The UN has its own version of yellow cards. They're called "resolutions."
Third-world dictators collect them like trading cards. Saddam Hussein was
allowed to rack up 17 of them before being taken out of the game.
* Unlike with the UN, there's incentive to excel in the World Cup. Mediocrity is
rewarded with a trip home. And players from humble, working-class backgrounds
like England's Beckham and Rooney, and Brazil's Ronaldinho, have been driven to
succeed rather than wallow in victimhood.
Even Iran doesn't dare pull the same kind of stunts at the World Cup that it
does with the UN.
Iran's envoy to the Human Rights Council meeting is the prosecutor whom Canada
holds responsible for the arrest and subsequent death of Canadian journalist
Zahra Kazemi. Meanwhile, although Holocaust-denying Iranian President Mahmoud
Ahmadinejad had initially considered going to Germany for the World Cup, he
wisely reconsidered (perhaps realizing Holocaust denial can get you arrested
there).
* While the UN promotes a pie-in-the-sky, "one world" ideal, the World Cup
operates successfully on the far more realistic principles of patriotism and
balkanization -- even recognizing the English St. George flag over that of the
United Kingdom.
If the UN ran the World Cup, all players would be thrown onto a single team with
identical jerseys, and they'd let the worst players score all the goals.
* At the World Cup, the riots always seem to involve England's supporters, while
UN events draw various leftist hooligans. English fans can actually fight, and
aren't going to whine and run to court over a little pepper spray in the face.

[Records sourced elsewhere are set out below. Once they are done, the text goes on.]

Relaxed structures from a DFT study of interstitial B at the 90° Shockley partial in Si (Fd-3m)

They can include metastable forms and reference structures, such as a clean host or a free molecule. Learned potentials proposed many of the starting structures, and made any amorphous part.

The defect in the dipole's cell (BSi576, net moment 1 μB), relaxed in r2SCAN:
577
Lattice="18.8433 -18.9121 -0.0004 21.0148 18.9121 -0.0003 0 0 15.3992" pbc="T T T"
Si 16.466 -12.981 0.032
Si 23.087 -12.986 0.045
Si 18.68 -12.195 0.032
Si 25.259 -12.148 0.043
Si 11.936 -9.844 0.021
Si 25.233 -9.812 0.001
Si 7.475 -6.655 0.043
Si 9.706 -5.788 0.041
Si 30.77 3.387 0.025
Si 30.738 5.8 0.022
Si 32.964 6.672 0.03
Si 26.257 9.055 0.002
Si 28.495 9.858 0.023
Si 15.183 12.152 0.006
Si 21.756 12.213 0.027
Si 17.353 12.994 0.019
Si 23.97 13.001 0.04
Si 21.009 -16.148 0.087
Si 16.568 -15.34 0.063
Si 9.695 -3.372 0.064
Si 31.831 -2.877 0.052
Si 5.07 -2.747 0.097
Si 38.008 -0.388 0.111
Si 35.782 0.42 0.116
Si 35.375 2.768 0.06
Si 8.644 2.899 0.129
Si 4.342 3.572 0.096
Si 17.269 15.345 0.05
Si 23.874 15.361 0.076
Si 19.441 16.161 0.063
Si 31.558 -0.539 0.197
Si 4.739 -0.391 0.247
Si 2.483 0.406 0.167
Si 9.085 0.62 0.529
B 29.666 -0.259 0.709
Si 11.353 0.628 1.428
Si 15.741 -0.397 1.7
Si 13.149 -3.474 1.826
Si 19.908 -3.54 1.846
Si 15.449 -2.742 1.828
Si 22.147 -2.734 1.848
Si 22.434 -0.386 1.79
Si 18.002 0.394 1.769
Si 24.71 0.399 1.756
Si 18.283 2.743 1.826
Si 24.979 2.746 1.847
Si 11.772 2.91 1.788
Si 20.52 3.549 1.843
Si 27.285 3.456 1.842
Si 13.987 3.596 1.81
Si 15.299 -9.834 1.923
Si 21.952 -9.838 1.925
Si 28.522 -9.791 1.88
Si 17.53 -9.052 1.918
Si 10.815 -9.027 1.948
Si 24.149 -9.028 1.923
Si 30.734 -6.761 1.881
Si 17.563 -6.689 1.881
Si 24.176 -6.681 1.894
Si 32.932 -5.998 1.928
Si 13.085 -5.855 1.878
Si 19.796 -5.898 1.88
Si 26.384 -5.902 1.885
Si 26.462 -3.557 1.884
Si 27.345 5.846 1.884
Si 14.051 5.935 1.85
Si 20.631 5.908 1.875
Si 29.6 6.625 1.935
Si 16.258 6.702 1.87
Si 22.864 6.7 1.885
Si 9.686 6.804 1.869
Si 16.282 9.045 1.904
Si 29.611 9.031 1.945
Si 22.899 9.063 1.917
Si 11.902 9.829 1.876
Si 25.131 9.848 1.928
Si 18.479 9.852 1.913
Si 18.445 12.206 1.945
Si 17.696 -16.141 1.999
Si 19.893 -15.347 2.004
Si 13.103 -13.01 1.959
Si 19.789 -12.991 1.965
Si 15.327 -12.204 1.952
Si 21.987 -12.194 1.964
Si 10.828 -6.622 1.954
Si 6.32 -5.886 1.973
Si 32.899 -3.675 1.961
Si 6.247 -3.514 2.01
Si 28.689 -2.881 1.954
Si 35.024 -2.769 1.978
Si 8.467 -2.649 2.025
Si 31.986 2.653 1.978
Si 5.438 2.77 2.031
Si 34.195 3.532 1.982
Si 7.567 3.663 2.042
Si 7.508 5.996 1.974
Si 25.108 12.219 1.959
Si 20.642 13.004 1.956
Si 20.541 15.36 1.992
Si 22.737 16.154 2.007
Si 1.414 -0.398 2.087
Si 34.77 -0.407 2.05
Si 32.551 0.328 2.108
Si 39.021 0.41 2.066
Si 5.805 0.422 2.198
Si 8.085 -0.311 2.388
Si 29.342 -0.674 2.56
Si 12.372 -0.305 3.421
Si 14.665 0.405 3.599
Si 12.025 -2.647 3.742
Si 19.077 -0.401 3.7
Si 21.331 0.407 3.712
Si 14.995 2.748 3.726
Si 10.773 3.76 3.739
Si 18.637 -9.845 3.848
Si 14.167 -9.052 3.843
Si 20.851 -9.052 3.845
Si 27.419 -9.055 3.811
Si 14.197 -6.67 3.807
Si 20.879 -6.694 3.812
Si 27.421 -6.737 3.809
Si 29.646 -6.092 3.833
Si 16.451 -5.904 3.8
Si 23.092 -5.892 3.813
Si 29.687 -3.797 3.847
Si 16.551 -3.541 3.759
Si 23.188 -3.538 3.788
Si 18.813 -2.753 3.765
Si 25.406 -2.752 3.796
Si 25.616 -0.401 3.75
Si 28.357 2.697 3.816
Si 21.605 2.758 3.765
Si 17.217 3.537 3.753
Si 23.866 3.547 3.772
Si 17.324 5.894 3.79
Si 23.97 5.91 3.806
Si 10.779 6.065 3.781
Si 12.998 6.743 3.778
Si 19.538 6.698 3.802
Si 26.227 6.671 3.813
Si 13.001 9.064 3.799
Si 19.572 9.057 3.834
Si 26.256 9.054 3.846
Si 15.199 9.835 3.831
Si 21.787 9.851 3.844
Si 21.007 -16.153 3.938
Si 16.552 -15.352 3.917
Si 16.455 -12.993 3.884
Si 23.082 -12.993 3.895
Si 18.67 -12.204 3.884
Si 25.254 -12.16 3.893
Si 11.928 -9.855 3.871
Si 25.223 -9.828 3.851
Si 7.476 -6.658 3.892
Si 9.706 -5.789 3.89
Si 9.697 -3.373 3.913
Si 31.833 -2.961 3.899
Si 5.07 -2.748 3.947
Si 31.353 -0.682 3.867
Si 27.82 0.393 3.869
Si 35.355 2.751 3.92
Si 30.714 3.367 3.872
Si 4.339 3.567 3.946
Si 30.711 5.787 3.866
Si 32.944 6.656 3.878
Si 28.495 9.854 3.872
Si 15.17 12.169 3.867
Si 21.756 12.211 3.876
Si 17.345 12.998 3.874
Si 23.971 12.999 3.887
Si 17.251 15.349 3.912
Si 23.874 15.359 3.925
Si 19.426 16.16 3.923
Si 37.949 -0.395 3.999
Si 2.482 0.402 4.021
Si 35.687 0.393 4.03
Si 8.647 2.898 3.979
Si 4.739 -0.393 4.097
Si 9.093 0.62 4.379
Si 11.361 0.629 5.277
Si 15.739 -0.396 5.55
Si 17.999 0.394 5.619
Si 11.775 2.911 5.638
Si 28.52 -9.804 5.731
Si 17.552 -6.699 5.732
Si 24.156 -6.699 5.742
Si 13.084 -5.856 5.727
Si 19.784 -5.907 5.732
Si 26.362 -5.933 5.73
Si 26.43 -3.595 5.717
Si 13.149 -3.475 5.675
Si 19.887 -3.548 5.7
Si 28.648 -2.897 5.727
Si 15.448 -2.742 5.677
Si 22.118 -2.74 5.706
Si 28.803 -0.567 5.706
Si 22.338 -0.384 5.669
Si 24.564 0.424 5.663
Si 18.281 2.742 5.676
Si 24.942 2.763 5.711
Si 20.517 3.549 5.693
Si 27.238 3.522 5.73
Si 13.99 3.596 5.659
Si 14.053 5.934 5.699
Si 20.629 5.908 5.724
Si 16.259 6.701 5.719
Si 22.862 6.701 5.734
Si 9.685 6.794 5.72
Si 11.909 9.783 5.737
Si 17.693 -16.146 5.847
Si 13.073 -13.039 5.808
Si 19.784 -12.996 5.814
Si 15.304 -12.224 5.801
Si 21.982 -12.202 5.814
Si 15.286 -9.85 5.772
Si 21.943 -9.848 5.775
Si 17.519 -9.063 5.767
Si 10.813 -9.028 5.798
Si 24.139 -9.042 5.772
Si 30.746 -6.821 5.751
Si 10.827 -6.622 5.803
Si 32.915 -5.99 5.801
Si 6.321 -5.887 5.822
Si 34.989 -2.76 5.838
Si 31.903 2.633 5.817
Si 34.146 3.493 5.827
Si 27.323 5.89 5.756
Si 7.507 5.989 5.824
Si 29.593 6.624 5.792
Si 16.282 9.045 5.752
Si 29.61 9.03 5.797
Si 22.898 9.064 5.765
Si 25.13 9.848 5.775
Si 18.479 9.851 5.763
Si 18.443 12.205 5.795
Si 25.109 12.218 5.806
Si 20.641 13 5.806
Si 20.539 15.356 5.841
Si 19.89 -15.352 5.853
Si 32.87 -3.659 5.855
Si 6.249 -3.515 5.859
Si 8.469 -2.649 5.874
Si 1.411 -0.402 5.937
Si 34.483 -0.432 5.901
Si 32.078 0.248 5.949
Si 39.016 0.407 5.916
Si 5.439 2.767 5.88
Si 7.567 3.659 5.891
Si 22.735 16.151 5.856
Si 5.81 0.421 6.045
Si 8.089 -0.312 6.236
Si 12.376 -0.304 7.274
Si 14.67 0.406 7.453
Si 29.646 -3.781 7.646
Si 16.544 -3.543 7.612
Si 23.182 -3.542 7.634
Si 18.803 -2.754 7.621
Si 25.399 -2.753 7.629
Si 12.028 -2.646 7.592
Si 19.047 -0.401 7.567
Si 25.595 -0.399 7.579
Si 21.285 0.415 7.594
Si 27.822 0.356 7.552
Si 28.344 2.678 7.649
Si 14.995 2.75 7.579
Si 21.59 2.764 7.625
Si 17.219 3.536 7.606
Si 23.848 3.561 7.638
Si 10.773 3.756 7.59
Si 17.324 5.893 7.64
Si 10.78 6.061 7.633
Si 13.001 6.729 7.635
Si 16.447 -12.998 7.73
Si 23.082 -12.994 7.744
Si 18.664 -12.209 7.731
Si 25.254 -12.162 7.742
Si 11.925 -9.856 7.72
Si 18.632 -9.849 7.697
Si 25.222 -9.83 7.7
Si 14.164 -9.054 7.693
Si 20.847 -9.056 7.695
Si 27.419 -9.06 7.66
Si 7.478 -6.655 7.742
Si 14.194 -6.672 7.657
Si 20.874 -6.698 7.662
Si 27.418 -6.743 7.653
Si 29.639 -6.08 7.656
Si 16.447 -5.906 7.652
Si 23.086 -5.897 7.662
Si 9.708 -5.787 7.74
Si 30.7 3.363 7.734
Si 30.706 5.785 7.726
Si 23.961 5.922 7.664
Si 19.539 6.696 7.654
Si 26.212 6.7 7.679
Si 32.939 6.654 7.73
Si 13.008 9.045 7.661
Si 19.572 9.054 7.684
Si 26.25 9.073 7.704
Si 15.201 9.828 7.682
Si 21.787 9.849 7.695
Si 28.495 9.858 7.722
Si 15.172 12.162 7.718
Si 21.757 12.209 7.725
Si 17.342 13.002 7.722
Si 23.972 12.997 7.736
Si 21.009 -16.154 7.784
Si 16.541 -15.359 7.759
Si 9.699 -3.371 7.763
Si 31.765 -2.891 7.781
Si 5.072 -2.75 7.795
Si 37.893 -0.4 7.811
Si 35.598 0.379 7.817
Si 35.339 2.746 7.756
Si 8.647 2.896 7.829
Si 4.341 3.566 7.794
Si 17.246 15.356 7.759
Si 23.877 15.356 7.772
Si 19.421 16.161 7.767
Si 4.746 -0.394 7.943
Si 2.492 0.403 7.861
Si 31.232 -0.615 8.06
Si 9.094 0.619 8.228
Si 11.36 0.628 9.127
Si 29.041 -0.631 9.202
Si 15.736 -0.396 9.411
Si 13.148 -3.474 9.528
Si 28.64 -2.914 9.538
Si 15.448 -2.742 9.532
Si 22.347 -0.385 9.521
Si 17.995 0.394 9.491
Si 24.578 0.421 9.51
Si 18.279 2.742 9.533
Si 11.775 2.91 9.49
Si 13.989 3.595 9.515
Si 15.292 -9.841 9.622
Si 21.944 -9.847 9.624
Si 28.521 -9.801 9.581
Si 17.524 -9.058 9.617
Si 10.814 -9.026 9.647
Si 24.14 -9.042 9.62
Si 30.741 -6.798 9.586
Si 17.555 -6.695 9.582
Si 24.16 -6.699 9.589
Si 32.918 -5.983 9.642
Si 13.085 -5.855 9.578
Si 19.787 -5.904 9.583
Si 26.365 -5.932 9.573
Si 26.425 -3.595 9.551
Si 19.89 -3.546 9.551
Si 22.122 -2.739 9.556
Si 24.947 2.762 9.558
Si 27.245 3.52 9.567
Si 20.514 3.551 9.555
Si 14.053 5.933 9.559
Si 20.627 5.91 9.58
Si 27.324 5.89 9.599
Si 29.592 6.632 9.644
Si 16.259 6.699 9.57
Si 22.859 6.703 9.594
Si 9.686 6.796 9.57
Si 16.284 9.042 9.602
Si 29.609 9.035 9.648
Si 22.898 9.066 9.62
Si 11.906 9.8 9.582
Si 18.479 9.851 9.611
Si 25.128 9.856 9.633
Si 18.445 12.205 9.64
Si 17.692 -16.144 9.687
Si 19.89 -15.351 9.698
Si 13.089 -13.02 9.657
Si 19.785 -12.996 9.661
Si 15.316 -12.212 9.65
Si 21.982 -12.201 9.662
Si 10.828 -6.621 9.654
Si 6.321 -5.887 9.672
Si 32.862 -3.65 9.689
Si 6.25 -3.514 9.708
Si 34.992 -2.762 9.691
Si 8.47 -2.649 9.723
Si 39.008 0.406 9.721
Si 31.95 2.658 9.676
Si 5.439 2.768 9.729
Si 34.175 3.52 9.675
Si 7.567 3.661 9.741
Si 7.508 5.992 9.674
Si 25.108 12.223 9.66
Si 20.642 13.002 9.652
Si 20.543 15.358 9.684
Si 22.738 16.151 9.7
Si 1.407 -0.402 9.761
Si 34.601 -0.416 9.803
Si 32.306 0.305 9.911
Si 5.813 0.422 9.893
Si 8.09 -0.311 10.086
Si 12.369 -0.305 11.126
Si 28.03 0.329 11.128
Si 14.66 0.404 11.307
Si 12.024 -2.647 11.444
Si 19.074 -0.4 11.428
Si 25.743 -0.391 11.352
Si 14.993 2.747 11.432
Si 10.772 3.76 11.441
Si 18.641 -9.839 11.547
Si 25.226 -9.824 11.549
Si 14.171 -9.047 11.543
Si 20.855 -9.047 11.544
Si 27.423 -9.049 11.509
Si 14.199 -6.667 11.508
Si 20.886 -6.689 11.511
Si 27.427 -6.73 11.499
Si 29.647 -6.057 11.499
Si 16.453 -5.902 11.503
Si 23.1 -5.885 11.509
Si 29.66 -3.756 11.477
Si 16.552 -3.539 11.465
Si 23.203 -3.529 11.479
Si 18.815 -2.752 11.476
Si 25.424 -2.736 11.465
Si 21.327 0.409 11.462
Si 28.397 2.667 11.451
Si 21.603 2.76 11.479
Si 17.215 3.537 11.458
Si 23.865 3.551 11.494
Si 17.323 5.892 11.491
Si 23.968 5.914 11.517
Si 10.779 6.065 11.485
Si 12.996 6.747 11.488
Si 19.536 6.699 11.506
Si 26.22 6.69 11.529
Si 12.999 9.07 11.515
Si 19.573 9.057 11.533
Si 15.201 9.831 11.529
Si 21.787 9.852 11.547
Si 21.007 -16.151 11.631
Si 16.564 -15.343 11.608
Si 16.462 -12.985 11.579
Si 23.083 -12.991 11.593
Si 18.676 -12.199 11.58
Si 25.256 -12.158 11.592
Si 11.932 -9.847 11.57
Si 7.476 -6.655 11.593
Si 9.707 -5.788 11.591
Si 9.696 -3.372 11.614
Si 31.794 -2.896 11.628
Si 5.073 -2.748 11.643
Si 35.37 2.764 11.604
Si 30.733 3.39 11.575
Si 4.34 3.568 11.642
Si 30.721 5.802 11.573
Si 32.953 6.667 11.579
Si 26.253 9.067 11.555
Si 28.495 9.859 11.575
Si 15.174 12.164 11.56
Si 21.757 12.212 11.574
Si 17.349 12.996 11.569
Si 23.972 13.001 11.588
Si 17.26 15.347 11.601
Si 23.877 15.36 11.621
Si 19.434 16.159 11.612
Si 37.981 -0.392 11.66
Si 2.485 0.403 11.697
Si 35.741 0.411 11.667
Si 8.646 2.899 11.68
Si 4.741 -0.392 11.786
Si 31.344 -0.608 11.924
Si 9.088 0.621 12.08
Si 29.095 -0.597 12.912
Si 11.354 0.628 12.979
Si 15.735 -0.397 13.258
Si 17.994 0.395 13.335
Si 24.749 0.393 13.347
Si 11.772 2.91 13.34
Si 28.521 -9.789 13.433
Si 17.566 -6.687 13.432
Si 24.173 -6.685 13.438
Si 13.086 -5.854 13.428
Si 19.8 -5.896 13.433
Si 26.379 -5.911 13.42
Si 26.454 -3.572 13.39
Si 13.148 -3.474 13.377
Si 19.913 -3.537 13.403
Si 28.666 -2.862 13.366
Si 15.448 -2.743 13.381
Si 22.155 -2.732 13.408
Si 22.458 -0.386 13.364
Si 18.281 2.744 13.382
Si 24.99 2.747 13.405
Si 27.289 3.487 13.396
Si 13.986 3.597 13.363
Si 20.516 3.552 13.401
Si 14.051 5.936 13.404
Si 20.628 5.911 13.428
Si 27.345 5.867 13.439
Si 16.258 6.699 13.418
Si 22.861 6.703 13.442
Si 9.686 6.805 13.421
Si 16.285 9.041 13.448
Si 11.899 9.834 13.44
Si 17.703 -16.137 13.541
Si 13.107 -13.002 13.506
Si 19.792 -12.989 13.512
Si 15.331 -12.199 13.5
Si 21.989 -12.193 13.512
Si 15.302 -9.83 13.472
Si 21.952 -9.839 13.474
Si 10.817 -9.024 13.498
Si 17.533 -9.049 13.467
Si 24.148 -9.03 13.47
Si 30.731 -6.754 13.452
Si 10.828 -6.62 13.504
Si 32.928 -5.991 13.491
Si 6.319 -5.885 13.523
Si 32.889 -3.664 13.529
Si 35.017 -2.767 13.53
Si 31.992 2.681 13.509
Si 34.205 3.543 13.522
Si 7.508 5.997 13.524
Si 29.604 6.632 13.494
Si 29.613 9.036 13.498
Si 22.898 9.066 13.47
Si 18.48 9.85 13.461
Si 25.129 9.852 13.483
Si 18.449 12.203 13.49
Si 25.107 12.222 13.511
Si 20.646 13.002 13.502
Si 20.548 15.357 13.533
Si 19.898 -15.344 13.55
Si 6.247 -3.512 13.559
Si 8.467 -2.648 13.574
Si 1.434 -0.396 13.619
Si 34.732 -0.407 13.606
Si 39.054 0.417 13.583
Si 5.437 2.77 13.58
Si 7.565 3.664 13.591
Si 22.742 16.154 13.551
Si 5.8 0.422 13.743
Si 32.501 0.354 13.666
Si 8.081 -0.311 13.935
Si 28.221 0.318 14.928
Si 12.368 -0.305 14.974
Si 25.888 -0.406 15.249
Si 14.659 0.405 15.153
Si 16.555 -3.538 15.311
Si 23.235 -3.521 15.335
Si 18.817 -2.75 15.318
Si 25.472 -2.736 15.329
Si 12.024 -2.647 15.293
Si 19.088 -0.4 15.257
Si 21.348 0.406 15.273
Si 14.993 2.748 15.278
Si 28.448 2.669 15.3
Si 21.612 2.758 15.319
Si 17.215 3.54 15.306
Si 23.875 3.544 15.327
Si 10.77 3.76 15.289
Si 17.322 5.896 15.341
Si 10.778 6.065 15.332
Si 12.995 6.745 15.332
Si 18.646 -9.835 15.397
Si 14.174 -9.044 15.393
Si 20.861 -9.042 15.394
Si 27.429 -9.027 15.361
Si 14.201 -6.665 15.357
Si 20.896 -6.683 15.362
Si 27.435 -6.701 15.354
Si 29.638 -5.965 15.365
Si 16.455 -5.9 15.351
Si 23.113 -5.878 15.361
Si 29.658 -3.633 15.358
Si 23.973 5.908 15.359
Si 19.536 6.7 15.354
Si 26.229 6.671 15.369
Si 13 9.066 15.355
Si 19.572 9.058 15.384
Si 15.204 9.823 15.376
Si 21.786 9.853 15.396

Protesters at the UN-sponsored World Urban Forum in Vancouver recently had their
leftist t-shirts confiscated. That's not likely to happen at the World Cup.
Judging by media coverage, rowdy soccer fans seem to opt for body art over
clothing, forgoing all this messing around with t-shirts when the authorities
arrive. Take note, lefties. How about considering a full-frontal Che Guevara
tattoo?
* At the World Cup, the U.S. can leave the party early and choose to focus on
baseball and basketball, if they'd rather--and not worry about getting stuck
with the bill. At the UN, well, the U.S. is stuck with the bill.
* Finally, on Christmas Day, 1914, during World War I, British and German
soldiers reportedly got together and had a friendly game of soccer during a
brief, informal truce. If only the UN had that kind of an effect.